Additionally, Kirkman pointed out that Dent County Water Supply District One is a chlorinated system which requires daily testing. Kirkman said that in the December inspection there were only minor inconsistencies with DNR regulations at Dent County One that were remedied in a timely fashion in order for the Dent County Water Supply District One to maintain compliance.

Kellerman said that the board does their best to follow regulations in service to the public. Kellerman said that since he joined the board in 1993 they’ve added two towers, one pump and one booster station as water needs increased across the county. Kellerman said that the district is self-sustaining, the income from bills collected goes directly to the maintenance equipment or to have proper water testing done or is kept in a fund in order to pay for any unexpected expense that the district might face.
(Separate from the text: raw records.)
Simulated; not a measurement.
{"formula": "Li4ZrRuO6", "space_group": "C2", "property": "effective masses", "method": {"name": "r²SCAN without spin–orbit coupling or phonons, as the bare bands' conductivity masses, averaged over each edge's carriers at 300 K", "program": "The DFT code and BoltzTraP2 26.3.1"}, "notes": ["A carrier's mass is the harmonic mean over directions.", "The distance to the next band is the least at one k-point, among the states within 0.1 eV of the edge.", "The moments are held in their order, which a real crystal may have lost at 300 K. Another order, even of nearly the same energy, can halve or double a heavy mass.", "Values are capped at 50 mₑ. A heavier mass is only rough, and the interpolation's noise can make it far too light.", "The remaining notes are on the crystal's structure and ground state.", "r²SCAN can choose the wrong magnetic order, or give one to a crystal that really has none."], "caution": "Some of these results are doubtful; see the notes after them.", "values": {"electron_mass_mₑ": 5.2, "electron_masses_by_direction_mₑ": {"along b": 2.9, "along a": 4.2, "normal to the ab plane": "over 50"}, "electron_density_of_states_mass_mₑ": 5.3, "effective_density_of_conduction_states_at_300_K_per_cm3": 3e+20, "distance_to_the_next_conduction_band_of_its_spin_eV": 0.09, "hole_mass_mₑ": 6.6, "hole_masses_by_direction_mₑ": {"along a": 2.5, "along b": 26, "normal to the ab plane": "over 50"}, "hole_density_of_states_mass_mₑ": 8.3, "effective_density_of_valence_states_at_300_K_per_cm3": 6e+20, "distance_to_the_next_valence_band_of_its_spin_eV": 0.6}, "structure": {"cell": {"a": 5.201, "b": 9.023, "c": 5.179, "beta": 109.11}, "sites": [["Li", "2a", 0, 0, 0], ["Li", "2a", 0, 0.3145, 0], ["Li", "2a", 0, 0.6872, 0], ["Li", "2b", 0, 0.1666, 0.5], ["Zr", "2b", 0, 0.4977, 0.5], ["Ru", "2b", 0, 0.8347, 0.5], ["O", "4c", 0.2458, 0.8349, 0.2629], ["O", "4c", 0.2414, 0.9863, 0.7389], ["O", "4c", 0.2306, 0.6714, 0.7356]], "relaxed_in": "r²SCAN", "starting_structure": "a calculated one from the Open Quantum Materials Database"}, "ground_state": {"method": "r²SCAN", "program": "dft", "energy_above_hull_meV_per_atom": 34, "magnetic_order": "antiferromagnetic"}, "notes_on_the_results": {"notes": ["Electrons: 2.94 mₑ along b, 4.21 along a and 1800 normal to the ab plane, with a harmonic mean of 5.18. Their density-of-states mass, with all bands and valleys, is 5.28 mₑ. At the edge's own wavevector, the next band of its spin lies 0.17 eV higher. Among the states within 0.1 eV of the edge, that vertical distance falls to about 0.09 eV.", "Holes: 2.48 mₑ along a, 26.4 along b and 65 normal to the ab plane, with a harmonic mean of 6.58. Their density-of-states mass, with all bands and valleys, is 8.29 mₑ. At the edge's own wavevector, the next band of its spin lies 0.67 eV lower. Among the states within 0.1 eV of the edge, that vertical distance falls to about 0.60 eV.", "The gap of these bands, 0.30 eV, is well under HSE06's, 1.78, but HSE06 can overstate the gaps of such compounds, so either may be the nearer.", "The real crystal may be a metal, without these band edges.", "The magnetic cell is twice as large as the crystal's primitive cell. That folds the bands, so the next band can be the same one, brought from another wavevector.", "The remaining notes are on the crystal's structure and ground state.", "Without a U, the gap in r²SCAN of a compound with moments on an open d shell can be several times too narrow.", "The ground state leaves out spin–orbit coupling, which is strong on Ru, and can change or remove the moments, and with them the order and any gap."], "on_the_method": {"known_error": "We have no test on magnets or on bands as narrow as its electrons' and holes', whose masses depend strongly on the functional, and whose real carriers often hop as small polarons."}}, "run_times": {"this_property": ["r²SCAN single point with band energies, 4 runs (24 atoms, 432 k-points, spin-polarised): from 91 s (bands at 78 k-points) to 3.2 min (bands at 320 k-points) on 16 vCPUs (Intel Xeon), summing to 10 min.", "BoltzTraP2, band interpolation and Boltzmann transport (24 atoms, 6 bands, 246 irreducible k-points): 5 s on 4 vCPUs (AMD EPYC).", "Together these used 2.7 vCPU-hours."]}}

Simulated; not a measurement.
{"formula": "BaSrCuGeSi2", "space_group": "Fmmm", "property": "phonon-limited electrical resistivity", "method": {"name": "Harmonic phonons and their coupling to the electrons by linear response in r²SCAN, without spin–orbit coupling, and then the Boltzmann equation, whose result our own script scales to the converged plasma energy", "program": "dft", "known_error": "In our tests it gave 0.35 to 1.6 times the measured resistivities of 37 compounds, and typically 0.85 times."}, "notes": ["Ba and Sr are ordered here on sites with like surroundings, over which a real sample may mix them at random. The resistivity is the ordered model's. Scattering by disorder is left out, and can far outweigh the phonons', so the disordered alloy's may be many times higher.", "The mesh of phonons stands for a supercell 14 Å wide. The electrons' smearing of 0.4 eV, with which the phonons were calculated, can hide a weak charge-density wave. For the sums over the Fermi surface, the phonons and their coupling were interpolated onto a much denser mesh.", "The resistivity that is given without an axis is the inverse of the conductivity's mean over directions, the mean free path is a mean too, and the plasma energy a root mean square.", "In our tests on 20 superconductors, λ in r²SCAN was typically 1.5 times the value inferred from experiment."], "caution": "Some of these results are doubtful; see the notes after them.", "structure": {"cell": {"a": 8.385, "b": 9.742, "c": 14.378}, "sites": [["Ba", "8h", 0, 0.244, 0], ["Sr", "8f", 0.25, 0.25, 0.25], ["Cu", "8i", 0, 0, 0.3368], ["Ge", "8i", 0, 0, 0.1702], ["Si", "16n", 0.245, 0, 0.4162]], "relaxed_in": "r²SCAN", "starting_structure": "a calculated one from the Open Quantum Materials Database"}, "values": {"resistivity_300K_microohm_cm": 66, "resistivity_by_axis_300K_microohm_cm": {"a": 54, "b": 120, "c": 53}, "resistivity_rise_300K_percent_per_K": 0.37, "resistivity_77K_microohm_cm": 9.5, "resistivity_of_8nm_wire_along_best_of_three_axes_300K_microohm_cm": 110, "current_weighted_mean_free_path_300K_nm": 12, "drude_lifetime_300K_fs": 28, "electronic_thermal_conductivity_by_wiedemann_franz_300K_W_per_m_K": 11, "plasma_energy_eV": 1.6, "plasma_energy_by_axis_eV": {"a": 1.8, "b": 1.2, "c": 1.8}, "root_mean_square_fermi_speed_1e6_m_per_s": 0.42, "states_of_both_spins_at_fermi_level_per_eV_per_atom": 0.14, "electron_phonon_coupling_lambda": 0.15, "transport_electron_phonon_coupling": 0.16, "phonon_energy_below_which_half_of_the_transport_coupling_lies_meV": 22, "phonon_energy_below_which_half_of_the_resistivity_at_77K_lies_meV": 13}, "ground_state": {"method": "r²SCAN", "program": "dft", "energy_above_hull_meV_per_atom": 13, "magnetic_order": "none"}, "notes_on_the_results": {"notes": ["In μΩ cm, the resistivity is 1207 times the transport coupling, λ_tr, over the square of the plasma energy in eV, times 0.94 for how fully 300 K excites the phonons, and times 0.97 for the rest: the current favours the states that scatter least, and the bands change within kT of the Fermi level. The rise with temperature and the value at 77 K are by Ziman's formula, which at 77 K lay 10 to 80% above the full Boltzmann equation in our tests.", "The wire is a square one along c, the best of three directions at right angles, whose walls scatter every electron diffusely. Wires in other directions may differ: in our two tests on cubic metals, they gave up to 7% more in NiAl, and about twice as much in ReO₃.", "The mean free path isn't scaled to the converged plasma energy, and its convergence with the mesh for the Fermi surface wasn't checked. With an eighth of the points on the mesh for the Fermi surface, the resistivity comes out 2% higher, and changes by up to 2% along single directions, and the wire's differs by 1%. The full mesh's density of states is within 3% of the converged one. The phonons' own mesh wasn't refined. The phonons were calculated directly at none of the wavevectors that would double the primitive cell, so an instability there could be missed."]}, "run_times": {"this_property": ["r²SCAN single point, 2 runs (12 atoms): 9 s (32 k-points) and 25 s (288 k-points) on 4 vCPUs (Intel Xeon).", "r²SCAN relaxation (12 atoms, 147 k-points, 3 steps): 10 s on 16 vCPUs (Intel Xeon).", "r²SCAN DFPT electron–phonon coupling with its ground state, Boltzmann resistivity and Eliashberg equations (12 atoms, 72 k-points, 9-point q-mesh, 1,944-point fine k- and q-mesh): 1.8 h on 60 vCPUs (Intel Xeon).", "Together these used 106 vCPU-hours."]}}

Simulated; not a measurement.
{"formula": "BiCuO2", "space_group": "Immm", "property": "dielectric response", "method": {"name": "r²SCAN perturbation theory, at 0 K", "program": "dft", "known_error": "In our tests of r²SCAN on salts of Pb or Bi, without spin–orbit coupling, the static permittivity was typically 17% from the measured one and up to 68% (12 crystals), and no electronic permittivity under 10 was compared with a measurement."}, "notes": ["Our six compounds of Cu had electronic permittivities 15 to 38% too high.", "The indices and the reflectance, at normal incidence, hold well below the gap and above the vibrations, and the polarisability is by Clausius and Mossotti's relation. A single permittivity is a mean over directions, and the single index and the reflectance follow from the mean electronic permittivity. The principal indices are listed lowest first, and the birefringence is their spread.", "Tensors have x along a and y in the plane of a and b, and a Born tensor is that of the atom at its site's listed position, with a row for each direction of the field.", "The listed frequencies are harmonic, at Γ and transverse, with each degenerate set given once. Stability away from Γ wasn't calculated.", "The remaining notes are on the crystal's structure and ground state.", "r²SCAN binds monovalent Cu in oxides too weakly against divalent Cu and the metal, by about 0.1 eV for each Cu atom in our test against measurement. So it makes Cu₂O unstable against CuO and Cu, though the real one is stable.", "r²SCAN puts Cu's and Ag's filled d levels too high, so such a compound's gap is typically 0.8 to 1.5 eV too narrow, and can close."], "caution": "Some of these results are doubtful; see the notes after them.", "structure": {"cell": {"a": 3.999, "b": 5.915, "c": 11.15}, "sites": [["Bi", "4i", 0, 0, 0.3053], ["Cu", "4g", 0, 0.2204, 0], ["O", "8l", 0, 0.2518, 0.162]], "relaxed_in": "r²SCAN", "starting_structure": "a calculated one from the Alexandria database"}, "values": {"static_permittivity": 23.7, "electronic_permittivity": 6.5, "ionic_permittivity": 17.2, "refractive_index": 2.55, "principal_refractive_indices": [2.425, 2.448, 2.762], "birefringence": 0.337, "reflectance_below_the_gap": 0.191, "electronic_polarisability_Å3_per_formula_unit": 10.2, "static_permittivity_tensor": [[37.4, 0, 0], [0, 26.0, 0], [0, 0, 7.83]], "electronic_permittivity_tensor": [[5.88, 0, 0], [0, 7.63, 0], [0, 0, 5.99]], "born_charges_e": [{"site": "Bi", "mean": 4.25, "tensor": [[4.74, 0, 0], [0, 5.2, 0], [0, 0, 2.82]]}, {"site": "Cu", "mean": 0.5, "tensor": [[-0.31, 0, 0], [0, 0.39, 0], [0, 0, 1.42]]}, {"site": "O", "mean": -2.38, "tensor": [[-2.22, 0, 0], [0, -2.79, 0.6], [0, 0.39, -2.12]]}], "infrared_active_frequencies_cm-1": [85, 98, 206, 219, 270, 453, 544, 635], "permittivity_that_each_adds": [7.52, 2.86, 2.97, 0.24, 3.16, 0.0, 0.1, 0.37], "other_optical_frequencies_cm-1": [17, 109, 112, 117, 142, 143, 172, 195, 296, 334, 414, 615, 652], "highest_polar_longitudinal_frequency_cm-1": 692}, "ground_state": {"method": "r²SCAN", "program": "dft", "energy_above_hull_meV_per_atom": 95, "magnetic_order": "none"}, "notes_on_the_results": {"notes": ["The k-mesh may be coarse for the vibrations. It wasn't refined further, since a small error in their forces would change the static permittivity by under 4%.", "The least direct gap is only 0.91 eV in r²SCAN, whose gaps are usually too narrow, and spin–orbit coupling is left out, so the electronic permittivity and the figures that follow from it may be far off.", "Of the 17.2 that the ions add to the mean permittivity, 7.52 comes from the vibration at 85 cm⁻¹ (kinetic energy 59% Cu, 30% Bi and 11% O), 3.16 from that at 270 cm⁻¹ (86% O and 11% Cu) and 2.97 from that at 206 cm⁻¹ (79% O and 20% Cu). The polar vibrations' mean frequency, weighted by what each adds and taken over inverse squares, is 108 cm⁻¹.", "The lowest optical vibration's kinetic energy is 91% Bi, and the highest one's 80% O and 20% Cu.", "The lowest frequency is too near zero to tell whether the crystal would distort, since for such a vibration a real one under 20 cm⁻¹ can't be told from an imaginary one.", "The structure's symmetry forbids piezoelectricity.", "The remaining notes are on the crystal's structure and ground state.", "Another structure of this formula, one from the Materials Project in space group P2_1/m, lies 46 meV per atom below the crystal."]}, "run_times": {"this_property": ["r²SCAN DFPT Γ-point phonons, permittivity and Born charges with their ground state (8 atoms, 192 k-points, further k-points of its own for the field's response): 63 s on 16 vCPUs (Intel Xeon)."]}}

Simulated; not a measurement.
{"formula": "Cs2BiBr5", "space_group": "Pnma", "property": "relaxed structure and formation energy", "method": {"name": "r²SCAN+rVV10", "program": "dft", "known_error": "On compounds with a large volume per atom in our tests, it missed measured formation enthalpies by 0.06 eV per atom and volumes by 1.7% on average."}, "notes": ["A learned potential took the relaxation's first steps, and DFT finished it. No distortion of lower symmetry was looked for, except any that an order of spins or orbitals brings, so the crystal may be unstable against one.", "The values with spin–orbit coupling rest on a further run, with no atom moved. All the others leave it out. In our tests on four compounds of Pb, formation energies lay 0.12 eV per atom below measured enthalpies on average without the coupling, and 0.03 below with it.", "The hull is built from a list of measured and predicted phases of these elements, in the same method. Most of those were relaxed by a learned potential and then loosely by DFT, which in a few left the potential's cell as it was.", "Without spin–orbit coupling, which lowers free atoms of Tl, Pb, Bi and Po, the cohesive energy is too high.", "A label such as Br1 counts that element's sites, in the structure's order.", "The formation energy is relative to bcc Cs, rhombohedral Bi and solid Br₂.", "Our list of phases has no other structure of this formula, so none was compared.", "Without spin–orbit coupling, the gap in r²SCAN+rVV10 of a compound of Pb, Bi or Po can be far wider than the real one, as it is in PbTe and Bi₂Te₃.", "With spin–orbit coupling a gap in r²SCAN+rVV10 is usually too narrow, so it needn't be nearer the real one than the gap without."], "caution": "Some of these results are doubtful; see the notes after them.", "values": {"formation_energy_eV_per_atom": -1.488, "energy_above_hull_meV_per_atom": 25, "cohesive_energy_eV_per_atom": 2.93, "band_gap_eV": 3.35, "gap_is_direct": true, "least_direct_gap_eV": 3.35, "density_g_per_cm3": 4.91, "volume_Å3_per_atom": 36.96, "magnetic_order": "none", "formation_energy_with_spin_orbit_eV_per_atom": -1.439, "band_gap_with_spin_orbit_eV": 2.51, "least_direct_gap_with_spin_orbit_eV": 2.51, "dimensions_of_bonding": 3, "is_polar": false, "nearest_neighbours_Å": {"Bi–Br": 2.84, "Cs–Br": 3.53}, "neighbours": {"Cs": "9 Br at 3.53 to 4.01 Å", "Bi": "7 Br at 2.84 to 3.19 Å", "Br1": "1 Bi at 3.03 Å and 4 Cs (2 at 3.53 and 2 at 3.58 Å)", "Br2": "1 Bi at 2.89 Å and 4 Cs (2 at 3.60 and 2 at 3.68 Å)", "Br3": "1 Bi at 2.84 Å and 4 Cs at 3.55 Å", "Br4": "2 Bi at 2.88 and 3.19 Å (108° apart) and 3 Cs (1 at 3.83, 1 at 3.89 and 1 at 4.01 Å)"}, "lowest_mixture_of_other_formulas": [{"formula": "Cs3Bi2Br9", "space_group": "P6_3/mmc", "share_of_atoms": 0.583, "formation_energy_eV_per_atom": -1.427, "structure_is_by_analogy": true}, {"formula": "Cs3BiBr6", "space_group": "P4_2/m", "share_of_atoms": 0.417, "formation_energy_eV_per_atom": -1.632, "structure_is_from": "OQMD"}], "energy_above_that_mixture_meV_per_atom": 25}, "structure": {"cell": {"a": 13.852, "b": 9.612, "c": 8.883}, "sites": [["Cs", "8d", 0.1668, 0.0106, 0.0849], ["Bi", "4c", 0.0004, 0.25, 0.5538], ["Br", "4c", 0.0169, 0.25, 0.8939], ["Br", "4c", 0.1863, 0.25, 0.4062], ["Br", "4c", 0.3019, 0.25, 0.8644], ["Br", "8d", 0.0594, 0.552, 0.6711]], "relaxed_in": "r²SCAN+rVV10", "before_relaxation": {"source": "a calculated one from the Alexandria database", "space_group": "Pnma", "cell": {"a": 14.417, "b": 9.738, "c": 9.225}, "sites": [["Cs", "8d", 0.1657, 0.0083, 0.0868], ["Bi", "4c", 0.0003, 0.25, 0.5488], ["Br", "4c", 0.0211, 0.25, 0.8823], ["Br", "4c", 0.1831, 0.25, 0.412], ["Br", "4c", 0.3079, 0.25, 0.8716], ["Br", "8d", 0.0544, 0.5528, 0.6677]]}}, "notes_on_the_results": {"notes": ["The Cs₃Bi₂Br₉ in the mixture lies 4 meV per atom below a measured form, which is in space group P-3m1 (COD 2106376).", "No moments survive from a start with parallel spins.", "The band gap is direct, at a point near k = (0, 0.43, 0.5). The valence bands are as high at a point near k = (0.35, 0.38, 0.49), to within 0.01 eV. Here k is in the reciprocal axes of the conventional cell.", "Its band edges weren't searched for again with spin–orbit coupling, so its gap with that may be too wide."]}, "run_times": {"relaxation_and_ground_state": ["The learned potential PET-MAD, first guess at the structure, which DFT may not use (32 atoms): 13 s on 4 vCPUs (AMD EPYC).", "r²SCAN+rVV10 single point (32 atoms, 8 k-points, spin-polarised): 39 s on 16 vCPUs (AMD EPYC).", "r²SCAN+rVV10 single point (32 atoms, 8 k-points): 35 s on 4 vCPUs (AMD EPYC).", "r²SCAN+rVV10 relaxation, 2 runs (32 atoms): 39 s (36 k-points, 2 steps) and 2.7 min (8 k-points, 12 steps) on 16 vCPUs (AMD EPYC).", "r²SCAN+rVV10 single point with band energies, 3 runs (32 atoms, 8 k-points): from 49 s (bands at 53 k-points) to 70 s (bands at 75 k-points) on 16 vCPUs, summing to 2.9 min.", "r²SCAN+rVV10+SOC single point with band energies (32 atoms, 8 k-points, bands at 13 k-points): 12 min on 16 vCPUs (AMD EPYC).", "Together these used 5.1 vCPU-hours."]}}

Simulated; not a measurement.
{"formula": "Y5Sn3C", "space_group": "P6_3/mcm", "property": "orbital make-up of the electronic states", "method": {"name": "r²SCAN, with Löwdin's projections of the states", "program": "our DFT code", "known_error": "In our tests on 61 crystals, our DFT code and VASP agreed within 0.05 eV on a centre and 1 point on a share nine times in ten, but another choice of orbitals often changes a share by 10 to 60% of itself, and typically moves a centre by 0.1 eV, or by 0.3 for an early metal's d and 0.7 for a metal's p."}, "notes": ["Our DFT code projects the states on free atoms' orbitals, made orthogonal by Löwdin's method, and our own script averages over energy, so counts and shares are approximate.", "A shell's centre is the mean energy of the middle 80% of its filled states, over all its element's atoms, and its marks are the means around their 10% and 90% points. Its count includes its share of the bonds, so a formally empty shell has one too.", "Energies are from the Fermi level, and states are counted down to −17 eV. A shell may have gaps between its marks, so its centre is a mean and needn't be a level. Weight in a distant band can pull a mark far out, and the centre too.", "Densities of states are of both spins, and are converged to about 5%, except beside narrow peaks and in dips. Those at the Fermi level are averaged over about 0.1 eV, so beside a steep edge they take in its tail.", "The rest of the states lies in shells that aren't named, such as most elements' outer s, or in no orbital, as between the atoms. Most metals' empty p shells aren't projected on, so their neighbours' counts and shares take in part of that weight.", "The d shell of Y is wide enough to take in part of the neighbours' states, so its weight in the filled states and at the Fermi level can be too high.", "These states are calculated without spin–orbit coupling, which would split Sn 5p."], "caution": "The crystal's structure or ground state is in some doubt; see the notes after the results.", "structure": {"cell": {"a": 8.955, "c": 6.57}, "sites": [["Y", "4d", "1/3", "2/3", 0], ["Y", "6g", 0.2123, 0, 0.25], ["Sn", "6g", 0.5905, 0, 0.25], ["C", "2b", 0, 0, 0]], "relaxed_in": "r²SCAN", "starting_structure": "a guess, made by putting other elements into another crystal's structure, and relaxing or resizing it with learned potentials"}, "values": {"filled_shells": {"Y 4d": {"electrons_per_atom": 2.0, "centre_eV": null, "lower_mark_eV": null, "upper_mark_eV": -0.3}, "Sn 5s": {"electrons_per_atom": 1.4, "centre_eV": -7.25, "lower_mark_eV": -8.1, "upper_mark_eV": -5.3}, "Sn 5p": {"electrons_per_atom": 3.2, "centre_eV": -1.89, "lower_mark_eV": -3.4, "upper_mark_eV": -0.6}, "C 2p": {"electrons_per_atom": 3.3, "centre_eV": -1.79, "lower_mark_eV": -3.0, "upper_mark_eV": -0.7}}, "states_at_the_fermi_level_per_eV_per_atom": 0.66, "mean_states_per_eV_per_atom_in_ranges_from_the_fermi_level": {"−1.5 to 0 eV": 0.67, "−0.3 to 0 eV": 0.66, "0 to 0.3 eV": 0.5, "0 to 1.5 eV": 0.51}, "shares_at_the_fermi_level_percent": {"Y 4d": 58, "Sn 5p": 29, "C 2p": 9, "the rest": 4}, "states_at_the_fermi_level_per_eV_per_atom_of_its_element": {"Y 4d": 0.69, "Sn 5s": 0.009, "Sn 5p": 0.58, "C 2p": 0.5}}, "ground_state": {"method": "r²SCAN", "program": "our DFT code", "energy_above_hull_meV_per_atom": 17, "magnetic_order": "ferromagnetic", "kind_of_order_is_decided_in_this_method": false}, "notes_on_the_results": {"notes": ["Part of Y 4d lies far down, among the s bands, which pull its lower mark down to −6.6 eV, and can pull its centre too, which comes out at −2.05 eV, so neither is given as a value.", "Within 1.5 eV of the Fermi level the density of states, per eV and atom and averaged over about 0.1 eV, is highest (1.32) at −1.45 eV. It stays above half of that from −2.23 to −1.12 eV, which reaches beyond those 1.5 eV. Within 1.5 eV of the Fermi level it is lowest (0.34) at +0.50 eV.", "The remaining notes are on the crystal's structure and ground state.", "The magnetic order is undecided, since a rougher run with opposed spins, which are slight within the atomic spheres, ended near or below parallel spins and wasn't followed up. DFT often gives a metal weak moments that the real one lacks, so this one's may not be real."]}, "run_times": {"this_property": ["Our DFT code, r²SCAN single point with density of states (18 atoms, 150 k-points, 810-point k-mesh for the density of states, spin-polarised): 79 s on 16 vCPUs (AMD EPYC)."]}}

“A lot of our lines were put in in the mid-70’s,” said Kellerman, “But our guys do a great job with upkeep and replacement as necessary.”

DNR regulates all public water supply systems that have at least 15 water hookups or serve at least 25 people 60 days out of the year. This includes what Kirkman described as community water supplies like Dent County One, which is overseen by an appointed board as well as city water supplies that are typically overseen by the respective city council.

Kirkman indicated that the public can find information on the Missouri DNR website page Drinking Water Watch , which includes detailed information about current data regarding every water supply in the state.